On 7 July 2022, the Cyberspace Administration of China (“CAC”) issued the Measures for Security Assessment for Outbound Data Transfer, which became effective on 1 September 2022. The Measures for Security Assessment for Outbound Data Transfer shall apply to the security assessment of important data and personal information collected and generated by a data processor in its operation within the PRC, which are to be transferred abroad.

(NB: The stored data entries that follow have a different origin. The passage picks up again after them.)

ML estimates for possibly hypothetical materials (not calculations).

When Fe2Bi23AsO40 in P1, no. 1 is calculated with ML-r²SCANh, the predicted Eg is 3.1 eV.

When the Al-terminated Ti3AlC2(0001)/Co(0001) interface is calculated with ML-r²SCAN+rVV10 (remark: this method failed a lab check), the work of separation (WoS) is 3.9 J m-2.

We ran ML-HSE06 hybrid DFT on GeSb4S7 in P2_1/m, no. 11 and found that its predicted Eg is 1.5 eV.

We ran ML-r²SCAN with HSE06 band edges on substitutional aluminum on the silicon site (Al_Si) in orthorhombic Ru2Si3 (under the most favorable growth conditions for the defect) (remark: further charges may be stable) and found that its formation energy (EF = Eg/2) is 0.2 eV.

When a neutral oxygen-site vacancy (V_O) in Ra2LiPO2N2 in P-1, no. 2 (O-rich conditions) is calculated with ML-r2SCAN meta-GGA, the ΔEf is 5.6 eV.

When La2Cu(SeO3)4 in P21/c is calculated with ML-r2SCAN meta-GGA, the formation energy is -1.7 eV atom⁻¹.

We ran ML-HSE06 hybrid DFT on ZnLaGe in C2, no. 5 and found that its predicted Eg is 0.0 eV.

We ran ML-r²SCAN with HSE06's shift on amorphous Mo83B10La7 oxide (remark: a learned potential made the glass; this method failed a lab check) and found that its predicted optical gap E_opt from Tauc extrapolation is 4.0 eV.

When C8H8N2 in P2_12_12_1, no. 19 is calculated with ML-r²SCAN+rVV10, the hole mass is 6 m_0.

We ran ML-HSE06 hybrid DFT on an iron antisite on the lithium site (Fe_Li) in FeLi5O4 in Pc, no. 7 (remark: further charges may be stable) and found that its (+/0) donor level above the valence band is 3.8 eV.

When substitutional cerium on the hafnium site (Ce_Hf) in cubic Mo2HfO8 in P2_13, no. 198 is calculated with ML-r²SCAN with HSE06 band edges (remark: further charges may be stable), the (0/-) acceptor level above the valence band is 3.6 eV.

When substitutional bismuth on the selenium site (Bi_Se) in Ge4Se9 in Pca2_1, no. 29 is calculated with ML-DD-RSH-CAM (remark: further charges may be stable), the (+/0) donor level above the valence band is 1.3 eV.

When PtPdRhTi in Pmmm, no. 47 is calculated with ML-r2SCAN meta-GGA, the bulk modulus is 237 GPa.

We ran ML-r²SCAN+rVV10 with HSE06 band edges on Nb(110) deposited on hexagonal CdSe(10-10) (remark: this method failed a lab check) and found that its n-type Schottky barrier is -0.1 eV.

We ran ML-r2SCAN meta-GGA on an isolated Zn impurity in Ti in P6_3/mmc, no. 194 and found that its solution energy referenced to the solute's elemental chemical potential is -0.3 eV.

We ran ML-r2SCAN meta-GGA on the Pd5In3/BP(110) interface and found that its interfacial energy per unit area (γ_int) is 1.7 J m-2.

When P63/mmc Nd(0001) on P42/mnm SnO2(101) is calculated with ML-r²SCAN+rVV10 (remark: this method failed a lab check), the work of interfacial separation is 4.9 J m-2.

We ran ML-r2SCAN meta-GGA on Ga5Sc15Eu12(121) surface in Pbam, no. 55 and found that its surface formation energy is 0.9 J m-2.

We ran an ML model of the study of adsorption in HSE06 (starting from r²SCAN+rVV10's structures) on CrVFe2(211) surface in Fm-3m, no. 225 and found that its energy of adsorption of HCOO from the Heyd–Scuseria–Ernzerhof (HSE06) functional is -3.0 eV.

When the Bi2Al4O9(100)/PbBi2S4(001) heterojunction is calculated with ML-r²SCAN+rVV10 with HSE06 band edges, the Ev(Bi2Al4O9) - Ev(PbBi2S4) is -0.7 eV.

We ran ML-r²SCAN+rVV10 on (Ta2O5)0.439(GeO2)0.46(BaO)0.101 glass (remark: a learned potential made the glass) and found that its modulus of elasticity is 77 GPa.

We ran ML-r²SCAN+rVV10 with HSE06 band edges on the BiS2(110)/Ag5SbS4(010) heterojunction and found that its Ev(BiS2) - Ev(Ag5SbS4) is 0.1 eV.

We ran ML-r²SCAN+rVV10 with HSE06 band edges on single-layer ZrS2 on a CoSi2(110) electrode (remark: this method failed a lab check) and found that its n-type Schottky barrier is 0.4 eV.

When Ag19Ge47Se10S24 glass is calculated with ML-r²SCAN+rVV10 (remark: a learned potential made the glass), the material density is 5.3 g/cc.

We ran ML-r²SCAN+rVV10 with HSE06 band edges on the GaAs(110)/Sr2GeSe4(100) heterojunction and found that its Ev(GaAs) - Ev(Sr2GeSe4) is 1.4 eV.

When the Mg2Er/InGaP2(110) interface is calculated with ML-r2SCAN meta-GGA, the interfacial energy per unit area (γ_int) is -1.3 J m-2.

We ran ML-DD-RSH-CAM on Fr on Ba's site in BaSi7N10 in Pc (remark: further charges may be stable) and found that its (0/-) acceptor level above the valence band is 1.6 eV.

We ran ML-r²SCAN+rVV10 with HSE06 band edges on Pm-3m TaIr3(110) on P-3m1 Ge2Sb2Te5(0001) (remark: this method failed a lab check) and found that its n-type Schottky barrier is 0.1 eV.

We ran an ML model of a learned potential on Ga8Al8Ge25Se59 glass and found that its mass density ρm is 4.4 g/cc.

We ran ML-r²SCAN+rVV10 on Si19Te52S29 glass (remark: a learned potential made the glass) and found that its material density is 4.1 g/cc.

When HfSc3C2(10-17) surface in R-3m, no. 166 is calculated with ML-BEEF-vdW, on RPBE's structures, the energy of adsorption Ead of hydrogen at the BEEF-vdW level is -1.2 eV.

We ran ML-r²SCAN+U and HSE06 on Sn2InLuO8 in Ccce, no. 68 and found that its total (electronic + ionic) dielectric constant is 14.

A data processor shall apply for the security assessment of an outbound data transfer to the CAC through the local cyberspace administration at the provincial level if it provide data outside China and fall into one of the following circumstances: (i) it provides important data abroad; (ii) it is a critical information infrastructure operator or it processes the personal information of more than 1 million individuals in total; (iii) it has exported the personal information of more than 100,000 persons in aggregate or the sensitive personal information of more than 10,000 persons in aggregate since January 1, of the previous year; or (iv) other circumstance subject to a security assessment for data export as required by the CAC.

 

According to the Measures for Standard Contract for Outbound Transfer of Personal Information issued by the CAC on 22 February 2023 and effective from 1 June 2023, to provide personal information to an overseas recipient through the conclusion of the standard contract, a personal information processor shall meet all of the following circumstances: (i) it is not a critical information infrastructure operator; (ii) it has processed the personal information of less than one million individuals; (iii) it has cumulatively provided the personal information of less than 100,000 individuals to overseas recipients since January 1 of the previous year; and (iv) it has cumulatively provided the sensitive personal information of less than 10,000 individuals since 1 January of the previous year. In addition, the Measures for Standard Contract for Outbound Transfer of Personal Information require that all outbound transfers of personal information that have been carried out before 1 June 2023 and do not comply with the provisions of the Measures for Standard Contract for Outbound Transfer of Personal Information be rectified within 6 months.